1

“In the feast of Christmas,” says Stow in his “Survey,” “there was in the King's House, wheresoever he lodged, a Lord of Misrule, or Master of merry disports, and the like had ye in the house of every nobleman of honour or good worship, were he spiritual or temporal.

So a lord of misrule is in the King's house? What does "and the like had ye in the house of every nobleman of honour or good worship, were he spiritual or temporal." mean and which part of the sentence does it link to?

2

This is Early Modern English (Stow was a 16th-century antiquarian) and has several uses which are rare or obsolete today.
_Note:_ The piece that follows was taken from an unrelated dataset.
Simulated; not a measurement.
{"formula": "Y2(CO3)3", "space_group": "I2_13", "property": "point defect", "of": {"defect": "interstitial H"}, "method": {"name": "r²SCAN supercell at one k-point, searched from several starting structures in PBEsol, corrected for its size, and set against HSE06's band edges", "program": "VASP 6.6.1, with our DFT code for the band edges and the permittivity, and pydefect 0.10.1 for the correction", "known_error": "Hydrogen's levels were 0.07 eV from measured ones on average in eight semiconductors, though in wide gaps it came out deep where a shallow state is also seen; formation energies were 0.5 eV off for Schottky and Frenkel pairs, nearly all in halides, and a like calculation of neutral oxygen vacancies was 0.8 eV off."}, "notes": ["Charges from +1 to −1 were calculated, in a supercell of 112 atoms whose images lie 12.9 Å apart. There, at one mean-value k-point, away from Γ, VASP relaxed eleven defect structures with PBEsol, and then, with r²SCAN, the best at each charge that the defect held. A relaxation stops, often at its first step in the second functional, once it is predicted to gain under 4 meV more in the first or 8 meV in the second, and that gain is counted. One that runs out of steps may have up to 50 meV left. The size correction (after Kumagai and Oba) uses a static permittivity of 7.4.", "Only its likeliest places were calculated, so a lower one may have been missed. Only the nearest neighbours are listed, so longer bonds may be left out. HSE06 often makes so wide a gap too narrow, by a few tenths of an eV or, in the widest, by over 2 eV, so levels may lie further from one edge or both than is given, and one just inside the true gap may be missed. The edges' error also passes into the formation energies of charged states, and of those with a shallow or localised carrier.", "The remaining notes are on the crystal's structure and ground state.", "The gap in r²SCAN is typically 20 to 30% too narrow, by our tests."], "structure": {"cell": {"a": 9.12}, "sites": [["Y", "8a", 0.0281, 0.0281, 0.0281], ["C", "12b", 0.3371, 0, 0.25], ["O", "12b", 0.4778, 0, 0.25], ["O", "24c", 0.0032, 0.3723, 0.2694]], "relaxed_in": "r²SCAN", "starting_structure": "a guess, made by putting other elements into another crystal's structure, and relaxing or resizing it with learned potentials"}, "values": {"host_band_gap_eV": 7.73, "stable_charges": [1, -1], "transition_levels": [{"charges": "+1/-1", "above_valence_band_eV": 4.05, "below_conduction_band_eV": 3.68}], "formation_energy_with_fermi_level_at_valence_band_top_eV": {"+1": -2.16, "-1": 5.94}, "formation_energy_with_fermi_level_in_mid_gap_eV": 1.71, "growth_for_these_energies": {"favours_the_defect": "most", "chemical_potentials_from_elements_at_0_K_eV": {"H": -0.71}, "in_equilibrium_with": ["H₂ gas at 1000 K and 1 bar"]}}, "ground_state": {"method": "r²SCAN", "program": "our DFT code", "energy_above_hull_meV_per_atom": 0, "magnetic_order": "none"}, "notes_on_the_results": {"notes": ["Aligned by the mean electrostatic potential, HSE06's valence-band top lies 0.86 eV below r²SCAN's, and its conduction-band bottom 0.44 eV above r²SCAN's, whose gap is 6.43 eV with the supercell's settings. Unless it is said below, a deep level stays put while those edges move, so its depth changes by that edge's shift.", "The level (+1/−1) takes more than one electron at once (negative U), and there the charge 0 lies 1.06 eV higher.", "At a charge of +1, it has 1 O at 1.01 Å. At a charge of −1, it has 1 C at 1.12 Å.", "With the Fermi level at the valence-band top, the formation energy is 2.95 eV at a charge of 0. By these runs that charge is never stable.", "H₂ is taken as no richer than at 1000 K and 1 bar, and all else is at 0 K. Steam and hydrogen's other gaseous compounds are counted only as solids at 0 K, so in a crystal that hydrogen reduces easily the true formation energy is higher. With the Fermi level less than 2.16 eV above the valence-band top, or less than 1.79 eV below the conduction-band bottom, its energy is below zero, so it would form until it had pushed the Fermi level back."]}, "run_times": {"this_property": ["Our DFT code, r²SCAN single point (28 atoms, 3×3×3 k-mesh): 11 s on 4 vCPUs (AMD EPYC).", "Our DFT code, HSE06 single point with band energies (28 atoms, 3×3×3 k-mesh, bands at 3 k-points): 75 s on 16 vCPUs (AMD EPYC).", "Our DFT code, r²SCAN single point with band energies (28 atoms, 4×4×4 k-mesh, bands at 4 k-points): 17 s on 4 vCPUs (AMD EPYC).", "Our DFT code, r²SCAN DFPT Γ-point phonons, permittivity and Born charges with their ground state (28 atoms, 3×3×3 k-mesh, further k-points of its own for the field's response): 43 s on 16 vCPUs (AMD EPYC).", "pydefect, finite-size charge corrections, 13 runs: 2 to 3 s each on 4 vCPUs, summing to 29 s.", "Its runs, timed or not, include those on the perfect crystal, and any on an element, but not those behind its hull of competing phases."]}}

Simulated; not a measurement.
{"formula": "Ba2HfO4", "space_group": "I4/mmm", "property": "point defect", "of": {"defect": "F on O's site", "site": ["O", "4e", 0, 0, 0.1561]}, "method": {"name": "HSE06 supercell at one k-point, with the atoms held where r²SCAN left them after a search in PBEsol, and corrected for its size", "program": "VASP 6.6.1, with our DFT code for the band gap and the permittivities, and pydefect 0.10.1 for the correction", "known_error": "Twenty donors' levels were 0.13 eV from measured ones on average, but the eight deeper than 0.1 eV were 0.3 off and the worst 1.2."}, "notes": ["Only the nearest neighbours are listed, so longer bonds may be left out.", "The remaining notes are on the crystal's structure and ground state.", "The gap in r²SCAN is typically 20 to 30% too narrow, by our tests."], "caution": "Some of these results are doubtful; see the notes after them.", "values": {"host_band_gap_eV": 4.85, "stable_charges": [1, 0], "transition_levels": [{"charges": "+1/0", "above_valence_band_eV": 4.85, "below_conduction_band_eV": 0.0, "kind": "shallow donor"}]}, "structure": {"cell": {"a": 4.166, "c": 13.482}, "sites": [["Ba", "4e", 0, 0, 0.3524], ["Hf", "2a", 0, 0, 0], ["O", "4c", 0, 0.5, 0], ["O", "4e", 0, 0, 0.1561]], "relaxed_in": "r²SCAN", "starting_structure": "a calculated one from the Materials Project"}, "ground_state": {"method": "r²SCAN", "program": "our DFT code", "energy_above_hull_meV_per_atom": 0, "magnetic_order": "none"}, "notes_on_the_results": {"notes": ["Charges from +1 to −1 were calculated, in a supercell of 63 atoms whose images lie 11.1 Å apart. There, at one mean-value k-point, away from Γ, VASP relaxed eight defect structures with PBEsol, and then, with r²SCAN, the best at each charge that the defect held. A relaxation stops, often at its first step in the second functional, once it is predicted to gain under 4 meV more in the first or 8 meV in the second, and that gain is counted. One that runs out of steps may have up to 50 meV left. The size correction (after Kumagai and Oba) uses a static permittivity of 19 to 34 by axis. Of two sites it is on the one that is lowest at a charge of +1, by 0.66 eV in PBEsol. Its other charges were started only there, and on another site its levels may differ.", "VASP then ran HSE06 on two of the defect's structures and on the perfect cell, with the atoms held. Those are the states that were stable in r²SCAN or might become so, and the hybrid hasn't tested any other charge. The valence-band top is the perfect cell's highest level, moved by r²SCAN's step from its k-point to the true top, and the gap of 4.9 eV is HSE06's by our DFT code. These values leave out spin–orbit coupling, which hardly changes the ground state's gap.", "As the Fermi level rises through the gap, the defect's charge goes from +1 to 0. (+1/0) is shallow: no deeper state of its electron was found, and a hydrogen-like model with a calculated band mass of 0.51 free-electron masses binds it by under 0.01 eV. No negative state was found to be stable in the gap.", "Counting from the valence-band top, the study from r²SCAN's energies, in the same gap, has (+1/0) shallow, under 0.01 eV from the conduction-band bottom by a hydrogen-like model.", "At a charge of +1, it has 1 Hf at 2.31 Å and 5 Ba at 2.68 to 3.02 Å, where O had 1 Hf at 2.10 Å and 5 Ba at 2.65 to 2.95 Å.", "In HSE06 some of the charge is in a band at a charge of 0, so that state is left out.", "At a charge of −1 the extra electrons spread widely from each of the search's usual starting structures that settled in PBEsol, whose conduction band lies too low. So three distorted starting structures were relaxed again at a k-point where that band lies 0.11 eV higher. None gave a settled structure with those electrons localised in the gap. A DX centre isn't ruled out.", "These further numbers aren't settled. A state at a charge of 0 isn't counted, since some of the charge is in a band. If it is counted, then by HSE06's own states, at +1 and 0, (+1/0) lies 0.21 eV inside the conduction band. The energy of so spread an electron depends on the cell. At its one k-point, the perfect crystal's lowest empty level lies 0.46 eV above the conduction-band bottom, and the electron gains up to 0.12 eV by exchange with itself.", "A shallow level's depth isn't the hybrid's own, since the model takes its mass and permittivity from the study in r²SCAN. HSE06 often makes so wide a gap too narrow, by a few tenths of an eV or, in the widest, by over 2 eV, so levels may lie further from one edge or both than is given, and one just inside the true gap may be missed."]}, "run_times": {"this_property": ["Our DFT code, r²SCAN single point (7 atoms, 72 k-points): 5 s on 4 vCPUs (AMD EPYC).", "Our DFT code, HSE06 single point with band energies (7 atoms, 75 k-points, bands at 6 k-points): 46 s on 16 vCPUs (AMD EPYC).", "Our DFT code, r²SCAN single point with band energies (7 atoms, 147 k-points, bands at 4 k-points): 6 s on 4 vCPUs (AMD EPYC).", "Our DFT code, r²SCAN DFPT Γ-point phonons, permittivity and Born charges with their ground state (7 atoms, 72 k-points, further k-points of its own for the field's response): 35 s on 4 vCPUs (AMD EPYC).", "pydefect, finite-size charge corrections, 9 runs: 2 s each on 4 vCPUs (AMD EPYC), summing to 18 s.", "Its runs, timed or not, include those on the perfect crystal, and the semilocal search for the defect's structures."]}}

  • The like — this is a now rare use of the adjective like, meaning "similar", as a nominal

  • Ye is the old 2nd-person plural pronoun

  • The object of the verb had, the like, is moved to the front of the clause for emphasis

  • good worship employs worship as a noun with the sense entitled to respect, a use which is now obsolete

  • were with a third-person singular subject is the so-called "subjunctive", which was then used much more widely in conditional contexts. In many cases, as here, it implies a conditional construction; in this case, since the complement is an or conjunct, it implies a whether clause.

  • temporal and spiritual are the two broad categories of nobility: "lords temporal" had that dignity by virtue of their hereditary ownership of land or of some important office under the Crown, "lords spiritual" by virtue of an office in the Church.

HAVE, the verb in this clause, is employed in the sense "have before one, find"—in effect, "exist". This is still in use.

The entire passage, then, may be paraphrased

... and there was a similar Lord of Misrule in the house of every distinguished noble, whether his title was lay or clerical.

0

“In the feast of Christmas,” says Stow in his “Survey,” “there was in the King's House, wheresoever he lodged, a Lord of Misrule, or Master of merry disports, and the like had ye in the house of every nobleman of honour or good worship, were he spiritual or temporal.

This is not contemporary English. "ye" is an archaic form for "you".

Stow, in his Survey says that there was a "Lord of Misrule" in the King's House wherever he happened to stay, during the Christmas feast. That Lord of Misrule was a master of merry activities, and you had a similar fellow in the house of every nobleman of honor or good reputation, whether his nobility happened to be through the church or by blood.